Yes, I know, I do it too (well, I don’t throw my trash out the car window!). But I’ve noticed I’m often the “someone else.” When my kids were teenagers, I opted to stop traveling and stay home so I could be with them during those years. While my husband traveled, chores I might have put on the honey-do list often couldn’t wait for him to come home, so I had to do them.

Many times in the past I’ve been the someone else. When an opportunity arose, such as speaking or working with women’s ministry, I would look over my shoulder to see who else might be available and realize I was the only one standing there. I didn’t always want to, but I jumped in, sometimes not knowing what I was getting myself into.

Several biblical characters tried to hand off their calling to someone else, but it didn’t work. Moses came up with some good excuses for not going back to Egypt. Gideon wondered if God was really talking to him. Mighty warrior? Not me! Jonah tried to run away, but the fish was faster. Each of them became the someone else he hoped would do the job.

When Jesus came to earth as a baby, he wasn’t just someone else; he was the only one who could do what needed to be done. This sinful world needed “God with us.”

No one else could heal the sick and calm the storms. No one else could move the crowds with his words and feed them with a basket of fish. No one else could fulfill each and every one of the prophecies of the Old Testament.

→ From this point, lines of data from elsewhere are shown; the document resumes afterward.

crystal  space group  theory  magnetic moment [Bohr magnetons per atom]
La4Ni3O10 (La-4310)  Cmce, orthorhombic  r²SCAN+U  0.24
Eu2H2O3  P-3m1, trigonal  r²SCAN+rVV10  2.00
C2H7FeO8P  P2_1/c, monoclinic  r²SCAN+U+rVV10  0.11
AgVP2S6  P2/c  r²SCAN+rVV10  0.00
BaMn2O9P2  C2, monoclinic  r²SCAN+U  0.57
LaO5Ti2  Pmmn, orthorhombic  r²SCAN+U  0.00
Ag2RhCl6  R-3  r²SCAN+rVV10  0.11
orthorhombic perovskite CaCrO3  -  r²SCAN+U  0.00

DFT results

Q: What does PBE+D3(BJ) give for Al4PSbAs2 [Pm]?
A: The K$_{0}$ is 70 GPa.

Task: estimate the Stillinger-Weber (force field) result for an ultrathin sheet of ordered Mo$_{0.5}$W$_{0.5}$Te$_{2}$.
Answer: maximum phonon frequency at Γ (simulation cell) 315.2 cm⁻¹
[DFT (r2SCAN)] ruthenium monoboride (space group I41md): ωp = 4.74 eV, Fermi-surface rms average of vF = 3.81 ×10⁵ m/s, ρ0 × λ = 9.70 ×10⁻¹⁶ Ω m², smallest principal plasma frequency = 3.74 eV, highest plasma frequency ωp in any direction = 5.17 eV, ρλ product along the best axis = 9.47 ×10⁻¹⁶ Ω m²
[DFT (r2SCAN)] PbVO2(SeO3)F (space group Pbca): formation enthalpy = -1.85 eV per atom
[r²SCAN+rVV10] C7H4O2ClF (space group P-1): shortest H–O distance = 1.01 angstrom, shortest C–H distance = 1.08 angstrom, shortest C–O distance = 1.23 angstrom, shortest C–F distance = 1.34 angstrom, smallest carbon–carbon separation d_min = 1.38 angstrom, shortest C–Cl distance = 1.72 angstrom
[r²SCAN+rVV10] HgSn3SbP (space group P21/m), 119Sn Mössbauer parameters: site-averaged isomer shift δIS (CaSnO3 or SnO2 reference) = 2.76 mm/s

WMo2Al (P42/mmc) by PET-OMAD-S (machine-learned potential) -> lowest optical-branch frequency at the BZ center (negative for an imaginary mode) 127.2 cm-1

DFT results

AlCr [Fd-3m] by LDA -> max. atomic spin moment ms 1.412 Bohr magnetons
MgPdCuO4 [Imma] by PBEsol -> max. atomic spin moment ms 0.589 Bohr magnetons
OPrSbZn [P4/nmm] by MVS -> max. atomic spin moment ms 1.875 Bohr magnetons
hexagonal GOS (10-11) [P-3m1], slab thickness = 5.9 Å by HISS -> max. atomic spin moment ms 6.922 Bohr magnetons
ferric vanadate (FeVO4) [Pnc2] by r²SCAN+rVV10 (remark: not the ground state) -> max. atomic spin moment ms 3.993 Bohr magnetons; vs observed: FeVO4 (P-1): ordered moment 4.51 μB (for Fe, the largest of three sites, along the ellipse's major axis, at 2 K, by neutron diffraction)
cerium sulfide iodide (CeSI) [Pbca], (001)-oriented surface, slab thickness = 3.7 Å by optPBE-vdW -> max. atomic spin moment ms 0.988 Bohr magnetons
Rb3IrO4 [I4/mmm], Pt substituting for Ir, 1 in 4 by vdW-DF2 -> max. atomic spin moment ms 1.015 Bohr magnetons
F6GeK2Mn [R-3] by r²SCAN+rVV10 -> max. atomic spin moment ms 4.391 Bohr magnetons
CoO5SrTe (110) [C2/c], slab thickness = 10.4 Å by r²SCAN+rVV10 -> max. atomic spin moment ms 2.516 Bohr magnetons
CsNaC2 [Pbcm], neutral C vacancy (5-fold site), 32-atom cell by r²SCAN+D3(BJ) (remark: doubtful: differences from other cells or methods may come from unequal k-meshes, smearings or other settings) -> max. atomic spin moment ms 1.454 Bohr magnetons
holmium orthovanadate (HoVO4) [I4_1/a], (001)-oriented surface, slab thickness = 11.1 Å by HSE06 -> max. atomic spin moment ms 3.942 Bohr magnetons
Cl6MgV2 [C2/m], 2D sheet, 1-layer by rVV10 (remark: not the ground state) -> max. atomic spin moment ms 2.585 Bohr magnetons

Jesus knew why he came to earth, but he prayed in the garden for his Father to take the cup from him. He did add, “if you are willing” and prayed not his will but his Father’s will be done. Jesus knew no one else could take his place on the cross. There was no someone else whose blood could cleanse the sins of humanity.

Being a Christian, just as being an adult, often requires us to be the responsible one, to be the one who stands up and says, “I’ll do it!” Jesus calls on us to be someone who will answer his call and fulfill the royal law of love to him and our brothers and sisters.

Let’s stop looking around for someone else and do what needs to be done. May we all be like Isaiah, who answered God’s call with these words: “Here am I. Send me!” (Isaiah 6:8).